Have the dollars been wisely spent? British insiders sadly recalled the wrath of Lord Keynes when he returned from negotiating the Washington loan and learned of commitments Britain had made. These included exchange arrangements with France, Belgium and Denmark, credits to Greece, help for the British zone in Germany. Keynes stormed that these were "Foreign Office frivolities," which would fritter away too many dollars. He scolded: "The Foreign Office must learn that we have become a poor nation and must cut our foreign policy accordingly. It is useless to have grandiose ideas that we cannot afford to put into operation . . . and our first duty to ourselves and to the world is to safeguard our solvency." They were his last words of advice; he died soon after.

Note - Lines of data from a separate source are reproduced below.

Q: What does one-shot HSE06 on r2SCAN+rVV10 orbitals and geometries give for a free-standing (011) film of 8 cation layers cut from polar orthorhombic (Pca21) Hf0.5Zr0.5O2 (polar axis c, Hf and Zr in alternate planes, with 1 HF taken up on each face per 37 Å² cell) (remark: not checked against measurements; it may have no barrier to the lower form; sensitive to the arrangement of H; only metastable; the k-mesh can miss a band edge)?
A: The ionisation energy (polarization's positive face) is 7.19 eV, the ionisation energy (polarization's negative face) is 9.13 eV, the electron affinity (polarization's positive face) is 2.62 eV, the electron affinity (polarization's negative face) is 4.55 eV and the calculated band gap (counting any surface states) is 4.58 eV.

Task: estimate the one-shot HSE06 on r2SCAN+rVV10 orbitals and geometries result for a freestanding ZrO$_2$ membrane with (-111) faces and 2 cation layers, derived from the monoclinic P21/c polymorph (surface loading of 4 H$_2$O for every 44 Å² of each face) (remark: this method missed its lab check; some molecules are loosely bound and turn easily; sensitive to the arrangement of H; the k-mesh can miss a band edge).
Answer: ionisation energy (from the bulk band edge, mean of both faces) 6.26 eV

Q: What does r2SCAN+rVV10 give for a substrate-free HfO$_2$ film with a thickness of 5 cation layers, cut parallel to the (111) plane of the polar Pca21 crystal (c as the polar axis, uptake of 3 H$_2$O per surface in a 45 Å² cell) (remark: the same calculation in HSE06 missed its lab check; sensitive to the arrangement of H; the k-mesh can miss a band edge)?
A: The ionisation energy (from the bulk band edge, polarization's positive face) is 5.52 eV and the ionisation energy (from the bulk band edge, polarization's negative face) is 7.61 eV.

Down: Dollars & Exports. Last week the results of some "follies" were officially recognized. Austere Sir Stafford Cripps's Board of Trade confirmed that the bulk of Britain's exports have been going to nations inside the sterling bloc. The balance of payments with "hard money" countries (the U.S., Canada, Switzerland) is more unfavorable than was calculated a year ago. The hard fact is that Britain has sold too little in the "hard money" markets (only about 14% of her exports), while buying heavily (about half of her imports) in those markets. A sore point in her U.S. buying: prices went up about 31% in 1946. That is why Sir Stafford keeps urging: "Save dollars."

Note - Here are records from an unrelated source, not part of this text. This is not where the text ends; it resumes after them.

Calculated properties

YCuOSe (P4/nmm, #129), substitutional lithium impurity at the copper site, 1 in 8
functional: vdW-DF3-opt1
remark: doubtful: it includes the strain energy of another functional's geometry
energy of substitution: -1.9 eV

DFT results

HSEsol run on Be2MgP2(11-20) slab in P-3m1, 7.3 Å film finished: calculated smallest direct gap = 2.051 eV
DFT-PBEsol run on Al5NbTi2(1 0 0) slab in I4/mmm, 3.9 Å film finished: work function = 4.2 eV
DFT-HSE06 run on Al3Co3Ti2W in Amm2 (remark: doubtful: it includes the strain energy of another functional's geometry) finished: formation energy = 0.0 eV/atom
HSE06+D3(BJ) run on NbS8Ta2W in Pmm2, As replacing S (As_S) (site 4 of 4), 1 in 32 (remark: doubtful: it includes the strain energy of another functional's geometry) finished: substitution energy = 2.6 eV
r2SCAN+rVV10 run on diindium trisulfide in R-3c, Cu replacing In (Cu_In), 1 in 12 finished: substitution energy = 2.8 eV
DFT-r2SCAN run on Ru3Pt5 in P4/mmm, (110) surface, 5.8 Å film finished: mean distance to the nearest neighbour = 2.654 Å, distance between the film's outermost nuclei = 3.806 Å, shortest distance between two atoms = 2.631 Å
DFT-PBEsol run on Ir5Mo2Pt in Amm2, Ti replacing Mo (Ti_Mo) (site 2 of 2), 1 in 8 finished: substitution energy = -2.0 eV
rVV10 run on C3NH5Br in P-1 (remark: doubtful) finished: electron effective mass = 2.39 m_e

## cubic CsAu [Fm-3m]
optPBE-vdW results
cell volume per atom: 50 Å³ per atom
experiment: CsAu (Pm-3m): volume 38.71 Å³/atom (diffraction)

## hexagonal Ni2AgSn [P63/mmc]
r2SCAN results
cell volume per atom: 15 Å³ per atom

First-principles data

Al2GaInSb4 (Cm) / PET-OMat-S (machine-learned potential) / cell volume per atom: 31.6 A^3/atom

Almost 30% of her 1946 American imports had been in tobacco and Hollywood --a statistic which portended more austerity. Most of the rest of Britain's loan spending had gone into food and other consumer items instead of into the stuff out of which real economic recovery could be built--steel, industrial raw materials, machinery.
As a result, Britain was far short of her export goal (175% of her 1938 average). The export drive, off to a brave start, reached 120% of the 1938 average last July, then leveled off to 117%. But in December it slumped to 103%.

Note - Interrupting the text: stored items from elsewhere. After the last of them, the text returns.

First-principles data

A sheet of PbBr2 was studied in RPBE, where its mean in-plane stiffness (2D Young's modulus) equals 14.73 N/m.
Within PBEsol, perovskite TiFeO3 is found to have a V/N of 9.8 Å³ per atom. Experimentally, TiFeO3 (R-3) has a volume of 10.53 Å³/atom (diffraction).
TiAlO3 (R32) was studied in SevenNet-0 (machine-learned potential), where its V/N equals 9.7 Å³ per atom.
Within PET-OMat-S (machine-learned potential), Al3PAs2 (Imm2) is found to have a V/N of 22.6 Å³ per atom.
SrTiO3 (strontium titanium oxide) (P4mm) was studied in PET-OMAD-S (machine-learned potential), where its V/N equals 11.8 Å³ per atom. Measurements on SrTiO3 (Pm-3m) find a volume of 11.91 Å³/atom (diffraction).
Mg2ZnO3 (magnesium zinc oxide) (Immm) was studied in PBE, where its low-frequency dielectric constant equals 15.1.
Within PBE, SrCuN (strontium copper nitride) (P6_3/mmc) is found to have a shear modulus (VRH average) of 40.43 GPa, a VRH Young's modulus of 104.4 GPa, a single-crystal elastic constant C11 of 142.8 GPa, a single-crystal elastic constant C12 of 77.97 GPa, a single-crystal elastic constant C13 of 44.01 GPa and a single-crystal elastic constant C33 of 136.0 GPa.
Within GFN1-xTB (tight binding), a freestanding sheet of Nb2MoReSeS7 is found to have an average DOS within approximately ±0.2 eV of the Fermi level of 0.473 states/eV per atom.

The coal shortage, prime factor in most of Britain's troubles, was mostly to blame in December. Last week the Cabinet discussed employing displaced Poles already in Britain, to work the man-short mines.
Discussion of another proposal revealed the vicious circle of reasoning underlying the whole manpower shortage debate. When some repatriated Italian prisoners of war indicated that they would like to return to Britain and work on the farms, the semi-official objection was that Britain's food shortage was so grave that the nation could not take responsibility for feeding extra mouths. In fact, importation of foreign labor was political dynamite because labor's rank & file jealously opposed it. The alternative--a deep cut in the Armed Forces and Auxiliaries (1,510,000 men & women)--would mean a serious shrinkage in Britain's foreign prestige and policy.
Gloom Week was clearly a turning point for the Laborite Government. Now it would have to face decisions that would change its role from labor's protector to labor's prodder. Clement Attlee's regime was in for a hot time in the next few weeks, not only from the Loyal Opposition but also from the ranks of labor, on whose loyalty it depends.